“There is no mistaking a real book when one meets it. It is like falling in love.”
Christopher Morley
“I loved words. I love to sing them and speak them and even now, I must admit, I have fallen into the joy of writing them.”
Anne Rice
In this world of high-tech gadgets and gizmos, of social media and texting, I find it comforting to know that print is alive and well. A few findings to hearten the hard-copy, books-with-paper pages lovers among us:
When asked which format they used in the past year in a recent survey, readers preferred books to e-books by three to one (67 percent of those responding said they read print books; 23 percent preferred e-books, and 13 percent of readers preferred audio books).
Despite the demise of Newsweek, print journalism everywhere isn’t bleeding red ink: Newsweeklies Time and The Economist are going strong. Across America, national, regional, and local newspapers are holding their own, from New York City and Washington, DC to Sioux City, Iowa to San Francisco.

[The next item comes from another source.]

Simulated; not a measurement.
{"formula": "RbPdNp2S4", "space_group": "Cmcm", "property": "plasma frequency and Fermi velocity", "method": {"name": "r²SCAN", "program": "The DFT code and BoltzTraP2 26.3.1", "known_error": "In our tests on 28 metals, its plasma frequencies missed the measured ones by 13% in the median and were mostly too high, most of all in the magnets Fe and FeSn, at 1.7 and 2.6 times the measured."}, "notes": ["BoltzTraP2 interpolated the bands from 258 irreducible k-points. The sums over the Fermi surface are at 300 K, without spin–orbit coupling. The plasma frequency is Drude's, unscreened. All electrons are taken to have one mean free path λ, which isn't calculated. Correlations that make electrons heavier are left out.", "In reality an actinide's 5f bands are much changed by spin–orbit coupling and by correlation, which are left out, so these figures are only a rough guide wherever those bands reach the Fermi level.", "These are the figures of the magnetic order that is given, and can change much with that order.", "The remaining notes are on the crystal's structure and ground state.", "A partly filled 5f shell has several states in r²SCAN, and a calculation can end in one that is up to 0.1 eV per atom above the lowest, with another gap and another ranking of the magnetic orders. In our tests, r²SCAN's volumes for metals with moments on uranium, plutonium or americium ran from 6% too small to 15% too large.", "The ground state's moments on neptunium are the spins alone, without the orbital moments that spin–orbit coupling brings. The real moments on neptunium, and their order, may be quite different, and in many such metals they vanish.", "DFT can miss strong correlation in the 5f bands of neptunium, so the real states at the Fermi level may be quite different.", "r²SCAN can give a metal moments that are too large, or that the real one lacks, and can choose the wrong order."], "caution": "Some of these results are doubtful; see the notes after them.", "values": {"plasma_frequency_eV": 0.74, "rms_fermi_velocity_1e5_m_per_s": 1.59, "resistivity_times_mean_free_path_1e-16_ohm_m2": 159, "lowest_plasma_frequency_eV": 0.21, "highest_plasma_frequency_eV": 0.93, "resistivity_times_mean_free_path_along_best_axis_1e-16_ohm_m2": 111, "resistivity_times_mean_free_path_along_worst_axis_1e-16_ohm_m2": null, "spin_polarisation_of_current_percent": 73}, "structure": {"cell": {"a": 4.11, "b": 13.84, "c": 13.898}, "sites": [["Rb", "4c", 0, 0.109, 0.25], ["Pd", "4c", 0, 0.8371, 0.25], ["Np", "8f", 0, 0.3657, 0.0653], ["S", "4a", 0, 0, 0], ["S", "4c", 0, 0.4294, 0.25], ["S", "8f", 0, 0.2621, 0.604]], "relaxed_in": "r²SCAN", "starting_structure": "a calculated one from the Alexandria database"}, "ground_state": {"method": "r²SCAN", "program": "dft", "energy_above_hull_meV_per_atom": 7, "magnetic_order": "ferromagnetic", "kind_of_order_is_decided_in_this_method": false}, "notes_on_the_results": {"notes": ["The plasma frequency is 0.93 eV along c, 0.85 along a and 0.21 along b, with a root mean square of 0.74.", "The resistivity times λ is 111 × 10⁻¹⁶ Ω m² along c, 112 along a and 1100 along b, with a harmonic mean of 159. A product of over 999 isn't given as a value, since it is only rough, and the k-mesh's noise can make it far too low.", "The mean plasma frequency is 0.69 eV for the majority spin and 0.27 eV for the minority spin, which add in squares. In these sums the two spins have 0.17 and 0.03 states per eV and atom, with root-mean-square velocities of 1.62 and 1.40 × 10⁵ m/s. With one relaxation time, the current's spin polarisation is 73%, in favour of the majority spin.", "In this method it has few carriers, whose number rests on a slight overlap of the bands, so these figures are only rough.", "The remaining notes are on the crystal's structure and ground state.", "The magnetic order is undecided, since the states that were compared may fill their orbitals differently."]}, "run_times": {"this_property": ["r²SCAN single point with band energies, 5 runs (16 atoms, 240 k-points, spin-polarised): from 9.2 min (bands at 114 k-points) to 16 min (bands at 320 k-points) on 16 vCPUs (Intel Xeon), summing to 66 min.", "BoltzTraP2, band interpolation and Boltzmann transport, 3 runs (16 atoms): from 2 s (12 bands, 50 irreducible k-points) to 3 s (13 bands, 258 irreducible k-points) on 4 vCPUs (AMD EPYC), summing to 8 s.", "Together these used 18 vCPU-hours."]}}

And during Hurricane Sandy, when the office of a local weekly newspaper residents depended on for community connection was flooded, the paper didn’t fold and fade away. Instead, its intrepid publisher and her team retreated to her house. There they set up shop in a day or two and began printing again, determined not to let the storm wash away their words and leave their community without a lifeline. Bravo, print preservers!
On a more personal front, when my brother Peter requested the third volume of The Last Lion trilogy, I passed on Amazon and trotted over to my neighborhood print Mecca, the wonderful Watchung Booksellers, and had a lovely new copy wrapped in holiday paper festooned with dancing snowmen. And I was not alone: there was plenty of action in the aisles. Very heartening indeed!